I have a dataframe of the form shown below. The cases have been pre-clustered into subgroups of varying populations, including singletons. I am trying to write some code that will sample (without replacement) any specified number of rows from the dataframe, but spread as evenly as possible across clusters.
> testdata
Cluster Name
1 1 A
2 1 B
3 1 C
4 2 D
5 3 E
6 3 F
7 3 G
8 3 H
9 4 I
10 5 J
11 5 K
12 5 L
13 5 M
14 5 N
15 6 O
16 7 P
17 7 Q
For example, if I ask for a sample of 3 rows, I would like to pull a random row from a random 3 clusters (i.e. not first rows of clusters 1-3 every time, though this is one valid outcome).
Acceptable examples:
> testdata_subset
Cluster Name
1 1 A
5 3 E
12 5 L
> testdata_subset
Cluster Name
6 3 F
14 5 N
15 6 O
Incorrect example:
> testdata_subset
Cluster Name
6 3 F
8 3 H
13 5 M
The same idea applies up to a sample size of 7 in the example data shown (1 per cluster). For higher sample sizes, I would like to draw from each cluster evenly as far as possible, then evenly across the remaining clusters with unsampled rows, and so on, until the specified number of rows has been sampled.

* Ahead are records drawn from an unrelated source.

Crystal & Symmetry & Theory & Calculated least direct gap with spin-orbit coupling [eV] \\
\hline
RbLiBi2Mo4O16 & C2/c & r²SCAN & 2.93 \\
RbLi2AcI6 & R-3 & r²SCAN+rVV10 & 4.23 \\
Ba2HgSb2 & Cmc2_1 & r²SCAN+rVV10 & 0.18 \\
SrPtO3 & Pnma & r²SCAN & 0.64 \\
LiSrBi & Pnma & r²SCAN+rVV10 & 0.42 \\
Ca6Sn2O & Fm-3m & r²SCAN & 0.47 \\
Ca2BiInO6 & R-3 & r²SCAN & 1.81 \\
Tl9YSe6 & I4/m & r²SCAN+rVV10 & 0.90 \\
CsBiSnSe4 & P2_1/m & r²SCAN+rVV10 & 1.36 \\
Rb2HfBrCl5 & I4mm & r²SCAN+rVV10 & 3.86 \\
Li4Pb3O8 & R-3m & r²SCAN & 1.58 \\
Na3LiI4 & Cmmm & r²SCAN+rVV10 & 4.23 \\
CsTlW2O8 & P-3m1 & r²SCAN & 3.81 \\
K2TlGaCl4 & P2/m & r²SCAN+rVV10 & 3.65 \\
Ag2Pb2US6 & C2/m & r²SCAN+rVV10 & 0.51 \\
Ba2PbCeO6 & R-3 & r²SCAN & 2.34 \\
Li2CdHfF8 & I-4 & r²SCAN & 6.87 \\
SbClF3 & Pm & r²SCAN+rVV10 & 3.47 \\
CsSrTaS4 & P2_1/m & r²SCAN+rVV10 & 2.92 \\
AcCuZnP2 & P3m1 & r²SCAN & 0.83 \\
AgGa5Te8 & P-42m & r²SCAN+rVV10 & 0.51 \\
Sn4SiS6 & Cc & r²SCAN+rVV10 & 1.56 \\
Cs2NaSbS4 & Fddd & r²SCAN+rVV10 & 2.52 \\
AcBiSnO6 & P-31c & r²SCAN & 2.46 \\
K3OsN3 & Cmcm & r²SCAN & 2.57 \\
In3PTe3 & Pmn2_1 & r²SCAN+rVV10 & 0.21 \\
Tl2CaPbO6 & R3 & r²SCAN & 0.59 \\
TlPaCl6 & C2/m & r²SCAN+rVV10 & 2.44 \\
Rb2WAs2O9 & P-1 & r²SCAN & 3.87 \\
Re3S4Br & P2_1/c & r²SCAN & 1.84 \\
LiZn2ReN4 & Pmn2_1 & r²SCAN & 2.54 \\
CsSrBi & P4/nmm & r²SCAN+rVV10 & 0.90 \\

I know how to sample N rows indiscriminately:
testdata[sample(nrow(testdata), N),]
But this pays no regard to the clusters. I also used plyr
to randomly sample N rows per cluster:
ddply(testdata,"Cluster", function(z) z[sample(nrow(z), N),])
But this fails as soon as you ask for more rows than there are in a cluster (i.e. if N > 1). I then added an if/else statement to begin to handle that:
numsamp_per_cluster <- 2
ddply(testdata,"Cluster", function(z) if (numsamp_per_cluster > nrow(z)){z[sample(nrow(z), nrow(z)),]} else {z[sample(nrow(z), numsamp_per_cluster),]})

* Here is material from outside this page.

{"formula": "WSSe", "sg": "P-3m1", "case": "sheet, 1 layer", "xc": "r²SCAN+rVV10", "remark": "doubtful", "E_vac − E_VBM [eV]": 5.27}
{"formula": "rhombohedral GeSi₅C₂", "sg": "#160", "case": "(112̄0)-oriented surface, 6.5 Å film", "xc": "PBEsol", "E_vac − E_VBM [eV]": 4.57}
{"formula": "trigonal Li₂ClBr", "sg": "#156", "case": "(112̄0)-oriented surface, 4.0 Å film", "xc": "PBE", "E_vac − E_VBM [eV]": 7.46}
{"formula": "MgCdI4", "sg": "C2/m", "case": "sheet, 2 layers", "xc": "PBE0@PBE", "E_vac − E_VBM [eV]": 7.27}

This effectively caps the sample size asked for to the size of each cluster. But in doing so, it loses control of the overall sample size. I am hoping (but starting to doubt) there is an elegant method using dplyr
or similar package that can do this kind of semi-randomised sampling. Either way, I am struggling to tie these elements together and solve the problem.

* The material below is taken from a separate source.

HSE06 on r2SCAN geometries run on a-InGaZnO4 at a low density of 4.75 g/cm³, O atom (bonded to 2 In and 2 Zn; 3.27 Å from the defect) at interstitial H (charge -1; as H on metal; nearest metals In at 1.9 Å, In at 1.9 Å, Ga at 3.2 Å, Ga at 3.2 Å and Zn at 3.3 Å) (remark: such values missed their lab check; a learned potential made the glass; usually not the lowest form at this charge; includes a lasting rearrangement of the glass) finished: quadrupole coupling C_Q of ¹⁷O = 4.43 MHz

The strategy: First, you randomly assign the order inside each cluster
. This value is stored in the inside
variable below. Next, you randomly select the order of the first choices of each cluster and so on (outside
variable). Finally, you order your dataframe selecting the first choices, then the second and so on of each cluster, breaking the ties with the outside
variable. Something like that:
set.seed(1)
inside<-ave(seq_along(testdata$Cluster),testdata$Cluster,FUN=function(x) sample(length(x)))
outside<-ave(inside,inside,FUN=function(x) sample(seq_along(x)))
testdata[order(inside,outside),]
# Cluster Name
#10 5 J
#15 6 O
#4 2 D
#5 3 E
#9 4 I
#16 7 P
#1 1 A
#13 5 M
#3 1 C
#17 7 Q
#7 3 G
#6 3 F
#14 5 N
#2 1 B
#12 5 L
#8 3 H
#11 5 K
Now, selecting the first n
rows of the resulting data.frame you get the sample you are looking for.